How to do different function integrations for Likelihoods with Rstan

Hi, This is the first time I am going to use Stan with my programming. In my case I want to do posterior sampling, but you know that first thing is to get the results for log likelihood function of my problems, but, my difficulty is how to define different integrations with likelihood function and how is it fix for the function block in Stan? I tried several ways and now my code appears like that giving error message
SYNTAX ERROR, MESSAGE(S) FROM PARSER:
Variable “real” does not exist.
error in ‘modelcc0302e11b1_af4dcb4b0b81933d35bb7a79daf485e8’ at line 60, column 10

58:       }
59:       
60:       real WQ_integral_t2(real x, 
             ^
61:                           real xc, 

My code looks like:

real likelihood_log(vector param, matrix DataTable, int N){
    int K;
    real Q;
    real W;
    real x;
    real beta;
    real tstar;
    real b0; 
    real b1; 
    real mu; 
    real sigma2; 
    real lambda; 
    real alpha;
    //real[] t;
    vector[6] beta_t;
    int delta;

    b0=param[1];
    b1=param[2];
    mu=param[3];
    sigma2=param[4];
    lambda=param[5];
    alpha=param[6];
.
.
.
.

· · ·

* DESCRIPTION OF THE TASK
In the forum post about function integrations for likelihoods with Rstan, which line and column does the parser's error message point to? Please give both numbers.

· · ·

crystal; space group; theory; effective hole mass [m_0]
CsNaCd₂Sb₂; No. 164; ML-r2SCAN+rVV10; 0.32
Ga₂GePo; No. 122; ML-r2SCAN+rVV10; 0.29
MgInTaO₅; No. 15; ML-r²SCAN; 3
CaLaCuTaO₆; No. 2; ML-r²SCAN; 2.5
Sr7V4O17; R-3m; ML-r2SCAN+rVV10; 7
Na₂Lu₂USe₆; No. 12; ML-r2SCAN+rVV10; 8
Cs₂ThI₆; No. 225; ML-r2SCAN+rVV10; 1.2
C₁₆H₁₄Cr₂O₄Se; No. 15; ML-r2SCAN+rVV10; 26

Rb3Al2(PO4)3 (P-1) by ML-r²SCAN → ε_s 5.99
NdInSb2O8 (I41/acd) by ML-r²SCAN → ε_s 13.3
MnZrTiO6 (P42nm) by ML-r²SCAN+U and HSE06 → ε_s 40.3
Li4Zn(NH2)6 (C2/c) by ML-r²SCAN → ε_s 5.69
SrGeP2 (I-42d) by ML-r²SCAN → ε_s 19.8
Rb2Np3CuP2O15 (P1) by ML-r²SCAN and HSE06 → ε_s 9.9
BaTaSbSe6 (P63/m) by ML-r²SCAN → ε_s 24.2
LiGeAs3 (P-31m) by ML-r²SCAN+rVV10 → ε_s 15.4
Al2AsP (R3m) by ML-HSE06+D3 → ε_s 9.6
Ba2La2ZnW2O12 (R-3) by ML-r²SCAN → ε_s 28.3
Cs2AgGe3Sb (P213) by ML-r²SCAN and r²SCAN+rVV10 → ε_s 13.0
FeRh15O24 (Pc) by ML-r²SCAN+U, with HSE06's ε∞ → ε_s 13.3
Ba3GaHO4 (Pnma) by ML-r²SCAN → ε_s 17.8
LiAlSeTe (I212121) by ML-r²SCAN → ε_s 7.5
C6H6AgN3O4 (P21/c) by ML-r²SCAN → ε_s 5.47
TiMnGeO4 (Pnma) by ML-r²SCAN+U and HSE06 → ε_s 28.9
Ba4MnF10 (I4/m) by ML-r²SCAN+U and HSE06 → ε_s 10.8
BaGeV2O8 (C2/m) by ML-r²SCAN → ε_s 10.8
FeTi6VO16 (C2/m) by ML-r²SCAN+U, with PBEsol+U's ε∞ → ε_s 169
C14H26MgO20S2 (P-1) by ML-r²SCAN and r²SCAN+rVV10 → ε_s 4.65
manganese(II) telluride (Fm-3m) by ML-r²SCAN+U and HSE06 → ε_s 28.3
Ac3Au3As4 (I-43d) by ML-r²SCAN → ε_s 30.3
Ca4ScIn2FeO10 (I4/mmm) by ML-r²SCAN → ε_s 25.1
Fe2CaReO6 (P-1) by ML-PBEsol+U → ε_s 23.3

monoclinic CuMn$_2$(PO$_4$)$_2$ (space group P2$_1$/c) by ML-r2SCAN+U shifted to the HSE06 gap => predicted absorption threshold measured from the band-gap energy 0.079 eV
monoclinic Na$_2$Cr(GeO$_3$)(PO$_4$) (space group P2$_1$/m) by ML-r2SCAN+U shifted to the HSE06 gap => predicted absorption threshold measured from the band-gap energy 0.239 eV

compound; symmetry; system; theory; remark; result
amorphous SiO2/HfO2 stack with an oxide layer whose cations are 50% molybdenum and 50% phosphorus; -; -; ML-r2SCAN; "a learned potential made the glass; this method failed a lab check; the HfO2 is largely crystalline"; threshold shift -0.358 V
body-centered cubic Nb; -; isolated P impurity; ML-r2SCAN; -; heat of solution from its element -1.41 eV
Bi2 Ga5 Pd4; I-4m2, No. 119; -; ML-r2SCAN; -; plasma frequency 4.17 eV
F14 O2 Sr9; P-3, No. 147; -; ML-HSE06; -; electronic permittivity 2.19
amorphous SiTeS (atomic ratio Si:Te:S = 39:20:41); -; -; ML-r2SCAN+rVV10; a learned potential made the glass; density 2.69 g/cm³
GaAs/SiGe (Ge content 78.125%) interface on Si(110); -; -; ML-HSE06+SOC; this method failed a lab check; hole barrier from the first layer into the second -0.33 eV
(0001)-oriented Au2 C1 Zr2 surface; P-3m1, No. 164; -; ML-PBEsol; -; surface energy 0.98 J/m2
Pt2Pd4Al3; Cmce; -; ML-PBEsol; -; shear modulus 61 GPa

SrSnO3/SrSn0.5Ti0.5O3 on BaHf0.75Sn0.25O3(001); an ML model of a dielectric-dependent hybrid + SOC (remark: this method failed a lab check); electron barrier from the first layer into the second: 1.2 eV
La0.5Bi0.5ScO3/BaSnO3 heterojunction, coherently strained to (001)-oriented PbSnO3; an ML model of a dielectric-dependent hybrid + SOC (remark: this method failed a lab check); electron barrier from the first layer into the second: -1.9 eV
La0.5Y0.5ScO3/PbHfO3 heterojunction, coherently strained to (001)-oriented KNbO3; an ML model of a dielectric-dependent hybrid + SOC (remark: this method failed a lab check); electron barrier from the first layer into the second: -2.5 eV
SrTi0.25Ge0.75O3/La0.5Bi0.5GaO3 heterojunction, coherently strained to (001)-oriented Sr0.5Pb0.5Ti0.75Ge0.25O3; an ML model of a dielectric-dependent hybrid + SOC (remark: this method failed a lab check); electron barrier from the first layer into the second: 0.6 eV
β-Al0.75In0.5Ga0.75O3/β-In0.25Ga1.75O3 heterojunction, coherently strained to (010)-oriented β-Al0.25In0.5Ga1.25O3; an ML model of a dielectric-dependent hybrid + SOC (remark: this method failed a lab check); electron barrier from the first layer into the second: -0.3 eV
β-Al0.5Ga1.5O3/β-AlGaSe3 on β-Ga2O3(010); an ML model of a dielectric-dependent hybrid + SOC (remark: this method failed a lab check); electron barrier from the first layer into the second: -0.2 eV
K0.5Na0.5TaO3/Sr0.5Pb0.5TiO3 heterojunction, coherently strained to (001)-oriented GdLuO3; an ML model of a dielectric-dependent hybrid + SOC (remark: this method failed a lab check); electron barrier from the first layer into the second: -0.2 eV
PbZr0.25Sn0.75O3/SrSnO3 on NdScO3(001); an ML model of a dielectric-dependent hybrid + SOC (remark: this method failed a lab check); electron barrier from the first layer into the second: -0.2 eV
YScO3/CaSnO3 heterojunction, coherently strained to (001)-oriented SrTiO3; an ML model of a dielectric-dependent hybrid + SOC (remark: this method failed a lab check); electron barrier from the first layer into the second: -2.5 eV
BiAlO3/Ba0.5Pb0.5TiO3 heterojunction, coherently strained to (001)-oriented PbTiO3; an ML model of a dielectric-dependent hybrid + SOC (remark: this method failed a lab check); electron barrier from the first layer into the second: 0.0 eV
Ba0.5Pb0.5Sn0.75Ti0.25O3/PbSn0.5Ti0.5O3 on SrTiO3(001); an ML model of a dielectric-dependent hybrid + SOC (remark: this method failed a lab check); electron barrier from the first layer into the second: -0.3 eV
β-Al1.5In0.5O3/β-In0.25Ga1.75O3 heterojunction, coherently strained to (010)-oriented β-Al0.5Ga1.5O3; an ML model of a dielectric-dependent hybrid + SOC (remark: this method failed a lab check); electron barrier from the first layer into the second: -1.1 eV
β-Al1.25In0.25Ga0.5O3/β-Al0.25Ga1.75O3 heterojunction, coherently strained to (010)-oriented β-AlGaO3; an ML model of a dielectric-dependent hybrid + SOC (remark: this method failed a lab check); electron barrier from the first layer into the second: -0.5 eV
LaAl0.5Lu0.5O3/SrZrO3 heterojunction, coherently strained to (001)-oriented AgTaO3; an ML model of a dielectric-dependent hybrid + SOC (remark: this method failed a lab check); electron barrier from the first layer into the second: -1.4 eV
Ca0.5Pb0.5Sn0.75Ti0.25O3/CaHfO3 heterojunction, coherently strained to (001)-oriented AgTaO3; an ML model of a dielectric-dependent hybrid + SOC (remark: this method failed a lab check); electron barrier from the first layer into the second: 1.7 eV
PbZrO3/PbSnO3 on SrZr0.75Ge0.25O3(001); an ML model of a dielectric-dependent hybrid + SOC (remark: this method failed a lab check); electron barrier from the first layer into the second: -0.6 eV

{"formula": "non-crystalline Ge27Si17As27Se22S7", "xc": "an ML model of a learned potential", "density [g/cm³]": 4.1}
{"formula": "non-crystalline (SnO2)0.773(Ga2O3)0.105(HfO2)0.122", "xc": "ML-r2SCAN+rVV10", "remark": "a learned potential made the glass", "formation energy [eV/atom]": -2.0}
{"formula": "Rb2BaSiO4", "sg": "P2_1/c", "case": "(100) surface plane", "xc": "ML-DFT (r2SCAN)", "ionization energy [eV]": 3.6}
{"formula": "ScFe5Co2O12", "sg": "P1", "xc": "ML-DFT (r2SCAN)", "mean linear thermal expansion at 300 K [ppm/K]": 7}
{"formula": "monolayer α-In2Se3 (tetrahedral In down) on Ag(111)", "xc": "ML-r2SCAN+rVV10", "unrelaxed work of separation [J/m²]": 0.5}
{"formula": "CsAlWSe2S2", "sg": "R3", "case": "Se on S's site, in the growth that favours it most", "xc": "ML-r2SCAN+rVV10 with HSE06 band edges", "remark": "further charges may be stable", "formation energy with Fermi level in mid gap [eV]": 0.0}
{"formula": "Rb5Na2Al2AgH14", "sg": "P-1", "case": "Al_i", "xc": "ML-r2SCAN with HSE06 band edges", "remark": "further charges may be stable", "transition level above valence band (0/-1) [eV]": 3.4}
{"formula": "Ba2ScAlO5", "sg": "Cmc2_1", "xc": "ML-hybrid DFT (HSE06)", "electronic permittivity": 3.5}
{"formula": "CrCu3", "sg": "Pm-3m", "xc": "ML-DFT (PBEsol)", "phonon-limited resistivity at 300 K [μΩ cm]": 14}
{"formula": "Li2IrIn8", "sg": "P4/mmm", "case": "Ir_In–In_Ir double antisite, charge: 0", "xc": "ML-DFT (r2SCAN)", "energy to exchange two nearby atoms [eV]": 1.9}
{"formula": "monoclinic TaAs2(20-1)/cubic BaSnO3(110) contact, fit 2", "xc": "ML-r2SCAN+rVV10 with HSE06 band edges", "remark": "this method failed a lab check", "electron barrier [eV]": -0.5}
{"formula": "YV3O9", "sg": "P2_1/m", "case": "(30-1) surface plane", "xc": "ML-DFT (r2SCAN)", "ionization energy [eV]": 7.9}
{"formula": "SO3", "sg": "C2/m", "case": "(001) surface plane, from the bulk band edges", "xc": "ML-hybrid DFT (HSE06)", "ionization energy [eV]": 10.4}
{"formula": "ZrMg8Ru7O15F", "sg": "Cm", "case": "(24-1) surface plane", "xc": "ML-DFT (r2SCAN)", "surface energy [J/m2]": 1.4}
{"formula": "La6Au5Ge", "sg": "Immm", "xc": "ML-DFT (r2SCAN)", "plasma frequency [eV]": 3.3}
{"formula": "non-crystalline Hf0.73Al0.27O0.746N0.746", "xc": "ML-r2SCAN+rVV10", "remark": "a learned potential made the glass", "Young's modulus [GPa]": 168}
{"formula": "CsNaCaI4", "sg": "Pnma", "xc": "ML-DFT (r2SCAN)", "remark": "without LO-TO splitting", "highest zone-center phonon frequency [cm-1]": 194}
{"formula": "V6WMn2", "sg": "C2/m", "case": "neutral Vac_Mn, Mn-rich growth conditions", "xc": "ML-DFT (r2SCAN)", "formation energy [eV]": 3.0}
{"formula": "SrTi15CrSn6N12", "sg": "Cm", "xc": "ML-DFT (r2SCAN)", "formation energy [eV/atom]": -1.3}
{"formula": "LaInO3(100) covered by Cu(111)", "xc": "ML-r2SCAN+rVV10 with HSE06 band edges", "electron barrier [eV]": 1.6}
{"formula": "P63/mmc MoTe2(0001) on I-42d CuInS2(101)", "xc": "ML-r2SCAN+rVV10 with HSE06 band edges", "valence offset (film less substrate) [eV]": 0.4}
{"formula": "Ir2Sn3", "sg": "P63/mmc", "case": "Ir and Sn on each other's sites, charge: 0", "xc": "ML-DFT (r2SCAN)", "energy to exchange two nearby atoms [eV]": 2.7}
{"formula": "ordered Cd0.0625Mg0.9375O", "sg": "Cmmm", "xc": "ML-hybrid DFT (HSE06)", "predicted band gap [eV]": 5.3}
{"formula": "ordered In0.75Al0.25As", "sg": "P-43m", "case": "Al_In–In_Al double antisite, charge: 0", "xc": "ML-r2SCAN+rVV10", "energy to exchange two nearby atoms [eV]": -0.1}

{"compound": "CsBa2PuO6", "space_group": "C2", "method": "ML-r2SCAN+U", "conduction-band density-of-states effective mass [mₑ]": 23.9}
{"compound": "SrGa3Cr9O19", "space_group": "P63mc", "method": "ML-r2SCAN+U", "conduction-band density-of-states effective mass [mₑ]": 3.2}
{"compound": "Yb2BiFeO7", "space_group": "Imma", "method": "ML-r2SCAN+U", "conduction-band density-of-states effective mass [mₑ]": 1.43}
{"compound": "Cs6BaH2Br5Cl2", "space_group": "C2/c", "method": "ML-r2SCAN+rVV10", "conduction-band density-of-states effective mass [mₑ]": 1.58}
{"compound": "CsYSeS", "space_group": "P21/m", "method": "ML-r²SCAN", "conduction-band density-of-states effective mass [mₑ]": 0.95}
{"compound": "RbSr2AsI2", "space_group": "Pmmn", "method": "ML-r²SCAN", "conduction-band density-of-states effective mass [mₑ]": 0.63}
{"compound": "O5H5Sb9", "space_group": "P-1", "method": "ML-r2SCAN+rVV10", "conduction-band density-of-states effective mass [mₑ]": 1.33}
{"compound": "Ba11Nb6S26", "space_group": "P1", "method": "ML-r2SCAN+rVV10", "conduction-band density-of-states effective mass [mₑ]": 1.91}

{"formula": "CaAu₅/diamond (110) contact", "xc": "ML-r2SCAN with HSE06 band edges", "remark": "this method failed a lab check", "electron barrier height [eV]": 3.87}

A fitted model's guesses for known or invented materials

With ML-HSE06, we obtain for PtSiP4 (P21/c) a predicted band gap including spin-orbit coupling of 0.65 eV.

Machine-learning estimates for real and hypothetical materials:

ML-DFT (r2SCAN) run on Sc4N3H3 (0001) (space group #164), from the bulk band edges finished: ionization potential = 4.53 eV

Surrogate-model predictions for possibly hypothetical materials (not simulated directly):

ML-r²SCAN+U run on Sb4Pt2W3F24 in P-1, at 300 K finished: lattice thermal conductivity without isotope scattering = 0.74 W/mK
ML-DFT (r2SCAN) run on trigonal ZrAlZn₃Ga₈Ni₉ in P-3m1, trigonal finished: intrinsic resistivity at 300 K = 16.4 μΩ cm
ML-DFT (r2SCAN) run on La2Sn5 on AlGaN2(000-1) finished: interfacial energy γ = 1.21 J m⁻²
ML-DFT (r2SCAN) run on rhombohedral MgTiO₃ in R-3, rhombohedral, (10-11) surface, from the bulk band edges finished: ionisation energy = 7.60 eV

{"compound": "trigonal Mo4Ga2O9", "space_group": "P-3, no. 147", "method": "ML-r²SCAN+U", "estimated band gap [eV]": 3.02}
{"compound": "cubic Ga8Co5", "space_group": "I-43m, no. 217", "method": "ML-r²SCAN", "estimated band gap [eV]": 0.00}
{"compound": "BeAl2GeN4", "space_group": "I-4", "method": "ML-r²SCAN+rVV10", "estimated band gap [eV]": 3.94}
{"compound": "rhombohedral Bi2Nb8MnTi", "space_group": "R3, no. 146", "method": "ML-r²SCAN", "estimated band gap [eV]": 0.00}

{"compound": "GeSi8C9", "space_group": "P63cm, #185", "system": "(11-20) slab", "method": "ML-DFT (r2SCAN)", "ionization energy [eV]": 5.56}
{"compound": "Al2SbAs", "space_group": "I-42d, #122", "system": "(101) slab", "method": "ML-r2SCAN+rVV10", "ionization energy [eV]": 5.09}
{"compound": "Ni2HgSiS4", "space_group": "Pmn21, #31", "system": "(010) slab", "method": "ML-DFT (r2SCAN)", "ionization energy [eV]": 5.16}
{"compound": "LaGaSe3", "space_group": "P61, #169", "system": "(11-20) slab", "method": "ML-DFT (r2SCAN)", "ionization energy [eV]": 5.69}
{"compound": "GaSiSb", "space_group": "Cmc21", "system": "(100) surface", "method": "ML-r2SCAN+rVV10", "ionization energy [eV]": 4.67}
{"compound": "Li2Cd3Te4", "space_group": "C2, #5", "system": "(22-1) slab", "method": "ML-r2SCAN+rVV10", "ionization energy [eV]": 5.60}
{"compound": "SrCa2GeI2", "space_group": "F222, #22", "system": "(001) slab", "method": "ML-r2SCAN+rVV10", "ionization energy [eV]": 3.35}
{"compound": "Mg6Ga3Ag3Te4Se8", "space_group": "Pmn21, #31", "system": "(110) slab", "method": "ML-DFT (r2SCAN)", "ionization energy [eV]": 5.73}
{"compound": "Sb4VO8", "space_group": "P-1, #2", "system": "(10-1) slab", "method": "ML-DFT (r2SCAN)", "ionization energy [eV]": 4.38}
{"compound": "K2BiIO6", "space_group": "Fm-3m, #225", "system": "(111) slab", "method": "ML-DFT (r2SCAN)", "ionization energy [eV]": 4.23}
{"compound": "Al2GeO5", "space_group": "Pnma, #62", "system": "(100) slab", "method": "ML-DFT (r2SCAN)", "ionization energy [eV]": 8.32}
{"compound": "LuF3", "space_group": "Pm-3m, #221", "system": "(100) slab", "method": "ML-DFT (r2SCAN)", "ionization energy [eV]": 9.49}
{"compound": "TiTaSbO6", "space_group": "Cc", "system": "(021) surface", "method": "ML-r2SCAN+D4", "ionization energy [eV]": 6.83}
{"compound": "TlGa2Se3", "space_group": "P-3m1, #164", "system": "(0001) slab", "method": "ML-DFT (r2SCAN)", "ionization energy [eV]": 4.79}
{"compound": "CsK5I6", "space_group": "C2/m, #12", "system": "(20-1) slab", "method": "ML-DFT (r2SCAN)", "ionization energy [eV]": 5.73}
{"compound": "Tl3YU2Te6", "space_group": "C2/m", "system": "(110) surface", "method": "ML-r2SCAN+rVV10", "ionization energy [eV]": 4.08}
{"compound": "In8Bi3As3S12", "space_group": "P-1, #2", "system": "(1-11) slab", "method": "ML-r2SCAN+rVV10", "ionization energy [eV]": 5.65}
{"compound": "Sr4ScGaAl2O10", "space_group": "P21/c, #14", "system": "(100) slab", "method": "ML-DFT (r2SCAN)", "ionization energy [eV]": 5.67}
{"compound": "Rb2NaAs3O9", "space_group": "P21, #4", "system": "(100) slab", "method": "ML-DFT (r2SCAN)", "ionization energy [eV]": 6.29}
{"compound": "RbRuSe2", "space_group": "C2/c", "system": "(010) surface", "method": "ML-DFT (r2SCAN)", "ionization energy [eV]": 3.55}
{"compound": "PbS2", "space_group": "Pa-3", "system": "(201) surface", "method": "ML-r2SCAN+rVV10", "ionization energy [eV]": 4.52}
{"compound": "Be2OSe", "space_group": "Pmmn", "system": "(001) surface", "method": "ML-DFT (r2SCAN)", "ionization energy [eV]": 6.07}
{"compound": "Na3CuN3O8F5", "space_group": "P-1", "system": "(010) surface", "method": "ML-r2SCAN+rVV10", "ionization energy [eV]": 7.13}
{"compound": "AgZnAlTe3", "space_group": "C2221, #20", "system": "(101) slab", "method": "ML-r2SCAN+rVV10", "ionization energy [eV]": 5.45}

· · ·

* TASK ANSWER
Line 60, column 10.